Berkshire Hills Bancorp, Inc. Executive Compensation Proposal Luke D. Kettles

EX-10.3 5 a2222050zex-10_3.htm EX-10.3

Exhibit 10.3

 

Berkshire Hills Bancorp, Inc.
Executive Compensation Proposal

 

Luke D. Kettles

 

Overview:

 

As you know, Berkshire Hills Bancorp, Inc. (“Berkshire”) has entered into an Agreement and Plan of Merger between Berkshire and Hampden Bancorp, Inc. (“Hampden”), dated as of November 3, 2014. This proposal describes your current agreement and the proposal for your future compensation.

 

Current Arrangements:

 

·                  Change in Control Agreement - Your change in control agreement provides for a lump sum cash payment equal to two (2) times your prior five-year “annual compensation” (as defined in the change in control agreement) and up to 18 months of continued health, dental and disability insurance at no cost to you, if following a Change in Control your employment is terminated Without Cause or With Good Reason.   In addition, if you are offered employment that is comparable in terms of compensation and responsibilities, and you remain employed for six (6) months, you will receive a lump sum payment equal to 3 months base salary.

 

·                  You are also subject to certain non-competition and non-solicitation obligations for six (6) months following your termination of employment under the change in control agreement.

### Task instructions:
Use the pay proposal above to answer these questions.
1. What is the date of the merger agreement between Berkshire and Hampden?
2. Up to how many months of continued health, dental and disability insurance does the change in control agreement provide?
3. How long do the non-competition and non-solicitation obligations last after the job ends?

### Data section:
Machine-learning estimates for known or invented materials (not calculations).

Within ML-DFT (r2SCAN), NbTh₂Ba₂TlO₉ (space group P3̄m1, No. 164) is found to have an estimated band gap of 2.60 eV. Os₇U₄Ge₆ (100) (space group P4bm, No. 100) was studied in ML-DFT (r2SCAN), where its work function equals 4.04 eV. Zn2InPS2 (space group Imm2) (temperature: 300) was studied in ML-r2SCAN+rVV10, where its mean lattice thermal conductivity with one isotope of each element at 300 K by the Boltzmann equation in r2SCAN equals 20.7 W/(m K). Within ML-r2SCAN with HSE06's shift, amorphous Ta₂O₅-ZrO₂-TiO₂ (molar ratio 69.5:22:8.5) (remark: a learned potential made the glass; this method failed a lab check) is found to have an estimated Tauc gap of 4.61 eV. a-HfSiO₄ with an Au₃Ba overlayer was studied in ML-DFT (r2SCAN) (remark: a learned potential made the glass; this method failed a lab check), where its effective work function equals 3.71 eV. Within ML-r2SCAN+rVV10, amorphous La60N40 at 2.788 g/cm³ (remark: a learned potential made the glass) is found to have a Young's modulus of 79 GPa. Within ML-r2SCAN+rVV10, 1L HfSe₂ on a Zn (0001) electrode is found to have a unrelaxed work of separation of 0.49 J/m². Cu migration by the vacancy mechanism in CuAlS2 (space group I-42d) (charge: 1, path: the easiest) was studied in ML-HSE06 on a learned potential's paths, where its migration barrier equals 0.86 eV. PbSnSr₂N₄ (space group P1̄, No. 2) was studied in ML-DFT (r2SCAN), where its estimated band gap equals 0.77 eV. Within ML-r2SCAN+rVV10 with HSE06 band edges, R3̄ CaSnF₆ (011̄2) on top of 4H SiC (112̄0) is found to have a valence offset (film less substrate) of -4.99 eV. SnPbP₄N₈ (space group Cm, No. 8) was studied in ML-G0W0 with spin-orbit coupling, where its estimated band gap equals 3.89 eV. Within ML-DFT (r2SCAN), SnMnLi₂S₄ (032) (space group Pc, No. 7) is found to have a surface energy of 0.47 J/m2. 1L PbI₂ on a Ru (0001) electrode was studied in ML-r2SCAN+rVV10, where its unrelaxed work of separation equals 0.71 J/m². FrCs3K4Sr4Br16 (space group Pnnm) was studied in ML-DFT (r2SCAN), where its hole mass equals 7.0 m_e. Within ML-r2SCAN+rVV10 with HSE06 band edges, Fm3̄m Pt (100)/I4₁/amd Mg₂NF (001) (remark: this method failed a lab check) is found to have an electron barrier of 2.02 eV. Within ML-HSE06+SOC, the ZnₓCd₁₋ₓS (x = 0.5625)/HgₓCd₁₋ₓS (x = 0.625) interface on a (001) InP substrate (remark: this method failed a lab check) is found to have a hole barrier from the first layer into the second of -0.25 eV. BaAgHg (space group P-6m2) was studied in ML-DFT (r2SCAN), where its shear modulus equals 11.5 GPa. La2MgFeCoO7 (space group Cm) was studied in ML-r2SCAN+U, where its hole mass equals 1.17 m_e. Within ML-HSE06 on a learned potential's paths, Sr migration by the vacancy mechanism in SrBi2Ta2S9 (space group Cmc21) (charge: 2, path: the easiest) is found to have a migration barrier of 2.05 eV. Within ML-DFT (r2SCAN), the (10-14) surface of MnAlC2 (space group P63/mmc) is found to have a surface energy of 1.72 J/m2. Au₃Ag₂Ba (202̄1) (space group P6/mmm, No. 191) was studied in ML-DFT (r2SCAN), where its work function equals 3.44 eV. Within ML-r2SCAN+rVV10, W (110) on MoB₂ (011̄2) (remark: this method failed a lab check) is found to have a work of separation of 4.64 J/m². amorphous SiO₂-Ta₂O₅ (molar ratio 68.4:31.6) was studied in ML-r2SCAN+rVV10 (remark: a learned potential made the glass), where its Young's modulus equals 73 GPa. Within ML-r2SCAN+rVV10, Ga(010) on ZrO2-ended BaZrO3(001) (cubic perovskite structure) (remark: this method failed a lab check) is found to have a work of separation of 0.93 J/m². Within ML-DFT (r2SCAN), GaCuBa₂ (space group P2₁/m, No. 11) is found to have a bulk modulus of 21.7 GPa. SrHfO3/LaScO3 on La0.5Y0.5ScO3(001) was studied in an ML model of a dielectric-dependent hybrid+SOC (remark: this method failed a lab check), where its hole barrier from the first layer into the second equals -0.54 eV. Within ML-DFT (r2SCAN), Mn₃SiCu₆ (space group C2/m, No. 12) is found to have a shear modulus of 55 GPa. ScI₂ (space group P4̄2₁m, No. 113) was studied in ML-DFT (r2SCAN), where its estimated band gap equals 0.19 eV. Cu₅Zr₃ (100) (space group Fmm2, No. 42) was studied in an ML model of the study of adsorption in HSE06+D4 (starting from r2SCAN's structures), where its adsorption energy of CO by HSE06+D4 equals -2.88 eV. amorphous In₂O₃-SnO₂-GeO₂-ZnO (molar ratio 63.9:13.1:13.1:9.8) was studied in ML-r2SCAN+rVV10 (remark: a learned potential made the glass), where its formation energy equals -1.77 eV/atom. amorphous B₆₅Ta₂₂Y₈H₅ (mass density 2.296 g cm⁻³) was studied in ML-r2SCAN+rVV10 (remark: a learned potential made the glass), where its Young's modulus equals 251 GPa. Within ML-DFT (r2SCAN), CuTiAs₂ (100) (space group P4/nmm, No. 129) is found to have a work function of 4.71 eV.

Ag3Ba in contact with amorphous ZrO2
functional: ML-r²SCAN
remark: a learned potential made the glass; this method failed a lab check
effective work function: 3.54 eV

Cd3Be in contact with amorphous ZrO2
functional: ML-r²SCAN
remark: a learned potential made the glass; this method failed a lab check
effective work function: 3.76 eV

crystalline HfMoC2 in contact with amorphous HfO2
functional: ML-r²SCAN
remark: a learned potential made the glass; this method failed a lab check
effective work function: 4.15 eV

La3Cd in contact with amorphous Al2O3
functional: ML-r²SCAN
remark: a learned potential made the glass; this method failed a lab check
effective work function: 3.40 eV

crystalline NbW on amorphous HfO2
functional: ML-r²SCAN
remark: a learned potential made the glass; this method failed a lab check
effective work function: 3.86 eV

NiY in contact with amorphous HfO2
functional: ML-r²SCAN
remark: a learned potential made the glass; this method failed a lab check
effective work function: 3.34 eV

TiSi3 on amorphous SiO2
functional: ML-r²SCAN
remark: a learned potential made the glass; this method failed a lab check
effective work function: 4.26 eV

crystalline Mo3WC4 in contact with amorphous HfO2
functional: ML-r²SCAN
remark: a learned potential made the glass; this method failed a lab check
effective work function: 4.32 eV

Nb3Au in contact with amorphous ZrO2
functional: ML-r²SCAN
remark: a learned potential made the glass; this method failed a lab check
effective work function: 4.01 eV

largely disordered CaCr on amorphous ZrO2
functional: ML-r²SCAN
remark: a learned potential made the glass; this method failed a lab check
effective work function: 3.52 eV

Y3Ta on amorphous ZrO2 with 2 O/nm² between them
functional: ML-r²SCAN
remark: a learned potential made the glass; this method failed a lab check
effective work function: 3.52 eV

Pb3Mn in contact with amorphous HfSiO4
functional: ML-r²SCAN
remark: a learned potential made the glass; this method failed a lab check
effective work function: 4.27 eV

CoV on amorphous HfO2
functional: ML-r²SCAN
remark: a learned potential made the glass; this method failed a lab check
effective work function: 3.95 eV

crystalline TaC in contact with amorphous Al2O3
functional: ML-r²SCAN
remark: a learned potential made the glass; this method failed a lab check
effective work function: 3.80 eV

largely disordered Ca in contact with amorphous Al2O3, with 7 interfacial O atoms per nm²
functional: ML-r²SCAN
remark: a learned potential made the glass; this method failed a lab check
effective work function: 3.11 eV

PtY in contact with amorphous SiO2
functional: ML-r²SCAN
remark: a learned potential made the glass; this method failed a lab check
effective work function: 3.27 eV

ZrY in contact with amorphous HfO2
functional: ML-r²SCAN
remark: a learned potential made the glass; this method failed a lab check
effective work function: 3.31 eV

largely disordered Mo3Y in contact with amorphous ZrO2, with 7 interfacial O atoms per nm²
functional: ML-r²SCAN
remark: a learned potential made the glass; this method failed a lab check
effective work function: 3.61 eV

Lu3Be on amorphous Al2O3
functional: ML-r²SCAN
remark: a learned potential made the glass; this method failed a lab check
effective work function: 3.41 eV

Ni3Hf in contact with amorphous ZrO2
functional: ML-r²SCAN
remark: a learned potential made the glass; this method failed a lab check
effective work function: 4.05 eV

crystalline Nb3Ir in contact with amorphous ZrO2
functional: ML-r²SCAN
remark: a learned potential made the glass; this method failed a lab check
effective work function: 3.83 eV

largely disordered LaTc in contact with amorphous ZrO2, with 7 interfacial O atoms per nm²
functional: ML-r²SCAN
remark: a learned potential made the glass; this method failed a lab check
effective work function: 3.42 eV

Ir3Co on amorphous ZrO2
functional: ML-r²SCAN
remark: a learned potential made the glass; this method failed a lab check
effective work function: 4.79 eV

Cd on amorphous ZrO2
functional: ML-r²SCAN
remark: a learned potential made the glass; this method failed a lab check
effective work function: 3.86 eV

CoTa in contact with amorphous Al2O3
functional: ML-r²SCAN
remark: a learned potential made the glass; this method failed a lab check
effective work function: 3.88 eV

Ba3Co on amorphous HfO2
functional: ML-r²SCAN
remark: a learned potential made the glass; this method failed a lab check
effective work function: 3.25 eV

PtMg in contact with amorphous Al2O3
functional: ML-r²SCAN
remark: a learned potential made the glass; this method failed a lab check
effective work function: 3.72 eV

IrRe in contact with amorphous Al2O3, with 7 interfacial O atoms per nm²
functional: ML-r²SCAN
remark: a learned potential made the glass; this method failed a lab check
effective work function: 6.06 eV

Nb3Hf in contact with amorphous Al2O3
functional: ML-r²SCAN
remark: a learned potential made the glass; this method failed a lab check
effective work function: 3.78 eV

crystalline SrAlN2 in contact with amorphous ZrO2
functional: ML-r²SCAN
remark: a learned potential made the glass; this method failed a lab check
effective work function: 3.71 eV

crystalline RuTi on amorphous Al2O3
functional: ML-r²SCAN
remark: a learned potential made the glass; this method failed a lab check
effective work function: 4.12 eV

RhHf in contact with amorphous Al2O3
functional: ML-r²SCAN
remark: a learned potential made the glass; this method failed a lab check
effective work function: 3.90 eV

### Solution to this problem:
1. November 3, 2014.
2. Up to 18 months.
3. Six months.